Detection mechanism in highly sensitive ZnO nanowires network gas sensors

TL;DR

This paper investigates the non-linear response of ZnO nanowire network gas sensors, modeling the contributions of nanowire resistance and junction barriers to optimize sensor sensitivity and inform device design.

Contribution

It introduces a model that disentangles nanowire and junction effects in sensor response, guiding the design of more sensitive gas sensors based on ZnO nanowire networks.

Findings

Response to oxygen is dominated by barrier potential at low bias.

Nanowire resistance influences response at higher bias.

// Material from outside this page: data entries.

Simulation summary

r2SCAN+rVV10 predicts that the reaction H2Se(g) → SeH* + H* (dissociative adsorption) at the two atoms of one dimer (bare Si and bare Si) on 2×1-reconstructed Si(001), otherwise Cl-terminated (2.36 nm² slab cell) has a ZPE shift of the forward reaction barrier, from the adsorbed state of -0.07 eV, a ZPE(TS) − ZPE(separated reactants) of 0.02 eV, a change in zero-point energy on adsorption, before reaction of 0.08 eV and a change in the product's energy relative to the separated reactants on including ZPE of 0.08 eV.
LDA run on CuO (P4/nmm) finished: DOS within ~0.4 eV of EF = 0.513 states/eV per atom
r2SCAN run on Al3Co3Si4 (Im-3m), Sn_Al, 1-in-12 replacement finished: DOS within ~0.4 eV of EF = 0.279 states/eV per atom
r2SCAN run on Ga3Zn4AgSr2 (C222), Pb_Ga (5-fold site), 1-in-9 replacement finished: DOS within ~0.4 eV of EF = 0.389 states/eV per atom
BEEF-vdW run on Pd6MoMg (P4/mmm), Cu_Pd (next to 4 Mo and 8 Pd), 1-in-24 replacement finished: DOS within ~0.4 eV of EF = 0.617 states/eV per atom, total spin moment ms of the cell = 0.003 Bohr magnetons, maximum local spin moment = 0.000 Bohr magnetons
WC run on La2Ni2Au (Cmmm) finished: DOS within ~0.4 eV of EF = 0.795 states/eV per atom
HSE06+D3(BJ) run on 1T-NbS2 finished: DOS within ~0.4 eV of EF = 0.399 states/eV per atom
r2SCAN+D3(BJ) run on Sn4S3SeTe4 (P3m1), neutral Se-on-S antisite (site 3 of 3), 36-atom cell finished: DOS within ~0.4 eV of EF = 0.248 states/eV per atom
PBEsol run on ordered Pd5Zn0.25Cd0.75 (I4/mmm) finished: DOS within ~0.4 eV of EF = 1.215 states/eV per atom, formation energy referenced to the P4/mmm phases of Pd5Zn and Pd5Cd = 9.806 meV atom⁻¹
MS-PBEl run on Sc6S5 (C2/m), neutral S_i, supercell of 33 atoms finished: DOS within ~0.4 eV of EF = 0.501 states/eV per atom
LDA (VWN) run on Fe3Mn2Ge3 (R-3m) finished: DOS within ~0.4 eV of EF = 0.809 states/eV per atom, spin polarization near the Fermi level = 26.65 %, maximum local spin moment = 2.343 Bohr magnetons
HSE06 run on Mo2Nb2TaSi10 (Fmmm) finished: DOS within ~0.4 eV of EF = 0.233 states/eV per atom
HSE06 run on Ir5Ru7 (P3m1), Ni_Ru (site 3 of 7), x_Ni = 14.3% finished: DOS within ~0.4 eV of EF = 0.701 states/eV per atom
LDA run on Ni6Ca2GeC (R-3m), Co_Ni, 1-in-24 replacement finished: DOS within ~0.4 eV of EF = 0.548 states/eV per atom
HSE06 run on Al4PtRu3 (Pmmm) finished: DOS within ~0.4 eV of EF = 0.284 states/eV per atom
r2SCAN run on GaTi3N2 (P6_3/mmc) finished: DOS within ~0.4 eV of EF = 0.470 states/eV per atom
TM run on Sc8C3O (R-3m), Ta substituting for Sc (next to 3 C), 1 in 16 finished: DOS within ~0.4 eV of EF = 0.636 states/eV per atom
SOGGA11 run on WVNb (Imma) finished: DOS within ~0.4 eV of EF = 0.605 states/eV per atom
r2SCAN+SOC run on Sn2AgPdLa (P4/nmm), neutral V_Pd, supercell of 30 atoms finished: DOS within ~0.4 eV of EF = 0.426 states/eV per atom
r2SCAN+D3(BJ)+SOC run on Cu2AgSrSb2 (P-3m1) finished: DOS within ~0.4 eV of EF = 0.390 states/eV per atom
r2SCAN run on Ru2CoNi2Al5 (P4mm) finished: DOS within ~0.4 eV of EF = 0.398 states/eV per atom
r2SCAN run on ZnNi4Y2As3 (P-4m2), neutral Ni_i, supercell of 30 atoms finished: DOS within ~0.4 eV of EF = 0.497 states/eV per atom
r2SCAN run on B2 CoTi (Pm-3m), Lu_Ti, 1-in-16 replacement finished: DOS within ~0.4 eV of EF = 0.595 states/eV per atom, spin polarization near the Fermi level = 60.45 %, maximum local spin moment = 1.414 Bohr magnetons
HSE06 run on Zn5Au2Ir (C2/m), neutral V_Au, supercell of 32 atoms finished: DOS within ~0.4 eV of EF = 0.239 states/eV per atom
r2SCAN run on NiNbB (P-62m), Hf_Nb, 1-in-9 replacement (remark: doubtful: the average over energy may be far from the value at the Fermi level itself, and can even change the other way) finished: DOS within ~0.4 eV of EF = 0.583 states/eV per atom
HSE06 run on AlWTa2 (P4/mmm), neutral Ta_Al, supercell of 32 atoms finished: DOS within ~0.4 eV of EF = 0.434 states/eV per atom
PBEsol run on Co2MnSi (P4/mmm), neutral V_Co, supercell of 32 atoms finished: DOS within ~0.4 eV of EF = 0.450 states/eV per atom, total spin moment ms of the cell = 37.03 Bohr magnetons, maximum local spin moment = 2.952 Bohr magnetons
PBEsol run on Nb4W3 (C2/m) finished: DOS within ~0.4 eV of EF = 0.784 states/eV per atom
PBEsol run on SrCoZnP (P4/nmm), neutral P vacancy, 32-atom cell finished: DOS within ~0.4 eV of EF = 0.600 states/eV per atom, maximum local spin moment = 0.000 Bohr magnetons
r2SCAN+D3(BJ) run on Sn3AuSr3 (P-1), neutral He_i, supercell of 28 atoms finished: DOS within ~0.4 eV of EF = 0.272 states/eV per atom
HSE06 run on zeta-Fe2N-type W2C, P_C, x_P = 12.5% finished: DOS within ~0.4 eV of EF = 0.402 states/eV per atom
PBEsol run on GaZn3Ni4 (Pmma), neutral V_Ni (site 2 of 2), supercell of 32 atoms finished: DOS within ~0.4 eV of EF = 0.438 states/eV per atom
r2SCAN run on Ru3Sr2O8 (C2/m), neutral V_Sr, supercell of 26 atoms (remark: doubtful) finished: DOS within ~0.4 eV of EF = 0.346 states/eV per atom, spin polarization near the Fermi level = -23.72 %, total spin moment ms of the cell = 8.415 Bohr magnetons, maximum local spin moment = 1.435 Bohr magnetons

r2SCAN, of the electrons alone, at long wavelengths predicts that RhVO4 [I41md, no. 109] has a refractive index of 3.949 and a birefringence of 0.242. r2SCAN, of the electrons alone, at long wavelengths predicts that MgIn2Se4 [P-42m, no. 111] has a refractive index of 2.439 and a birefringence of 0.079. PBEsol, of the electrons alone, at long wavelengths gives Li3GaF6 [R3, no. 146] a refractive index of 1.472 and a birefringence of 0.004. r2SCAN, of the electrons alone gives AgI [Fm-3m] a refractive index of 2.541 and a birefringence of 0.000. Measurements on AgI (iodyrite, P63mc) find a size of the birefringence of 0.01 (single crystal, at 589 nm). Measurements on AgI (phase not stated) find a refractive index of 2.267 (at 486 nm, interference). r2SCAN, of the electrons alone, at long wavelengths gives ZrSnO4 [Pnc2, no. 30] a refractive index of 2.103 and a birefringence of 0.073. r2SCAN, of the electrons alone, at long wavelengths predicts that LuAlF6 [R-3] has a refractive index of 1.407 and a birefringence of 0.003. r2SCAN, of the electrons alone, at long wavelengths gives CsZnF3 [P63/mmc, no. 194] a refractive index of 1.502 and a birefringence of 0.026. r2SCAN, of the electrons alone, at long wavelengths predicts that Zn2SiO4 [I-42m] has a refractive index of 1.742 and a birefringence of 0.011. When Zn2SiO4 (willemite, R-3) is measured, the refractive index is 1.69 (at 589 nm, single value) and the size of the birefringence is 0.03 (at 589 nm).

DFT results

PET-OMat-S (machine-learned potential) run on Pt3Ni3Sn2 (P-4m2) (remark: without LO-TO splitting) finished: highest zone-center phonon = 205 cm⁻¹
PET-OMat-S+D3(BJ) (machine-learned potential) run on Mg₂CaAs₂ (No. 164) (remark: without LO-TO splitting) finished: highest zone-center phonon = 285 cm⁻¹
DFT (PBEsol) run on CdHgTe2 (P3m1), at 1 GPa (remark: without LO-TO splitting) finished: highest zone-center phonon = 150 cm⁻¹
SevenNet-l3i5 (machine-learned potential) run on B2 TiCo (Pm-3m) (remark: without LO-TO splitting) finished: highest zone-center phonon = 117 cm⁻¹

Optimal device geometry improves sensitivity.

Abstract

Metal-oxide nanowires are showing a great interest in the domain of gas sensing due to their large response even at a low temperature, enabling low-power gas sensors. However their response is still not fully understood, and mainly restricted to the linear response regime, which limits the design of appropriate sensors for specific applications. Here we analyse the non-linear response of a sensor based on ZnO nanowires network, both as a function of the device geometry and as a response to oxygen exposure. Using an appropriate model, we disentangle the contribution of the nanowire resistance and of the junctions between nanowires in the network. The applied model shows a very good consistency with the experimental data, allowing us to demonstrate that the response to oxygen at room temperature is dominated by the barrier potential at low bias voltage, and that the nanowire resistance starts to play a role at higher bias voltage. This analysis allows us to find the appropriate device geometry and working point in order to optimize the sensitivity. Such analysis is important for providing design rules, not only for sensing devices, but also for applications in electronics and opto-electronics using nanostructures networks with different materials and geometries.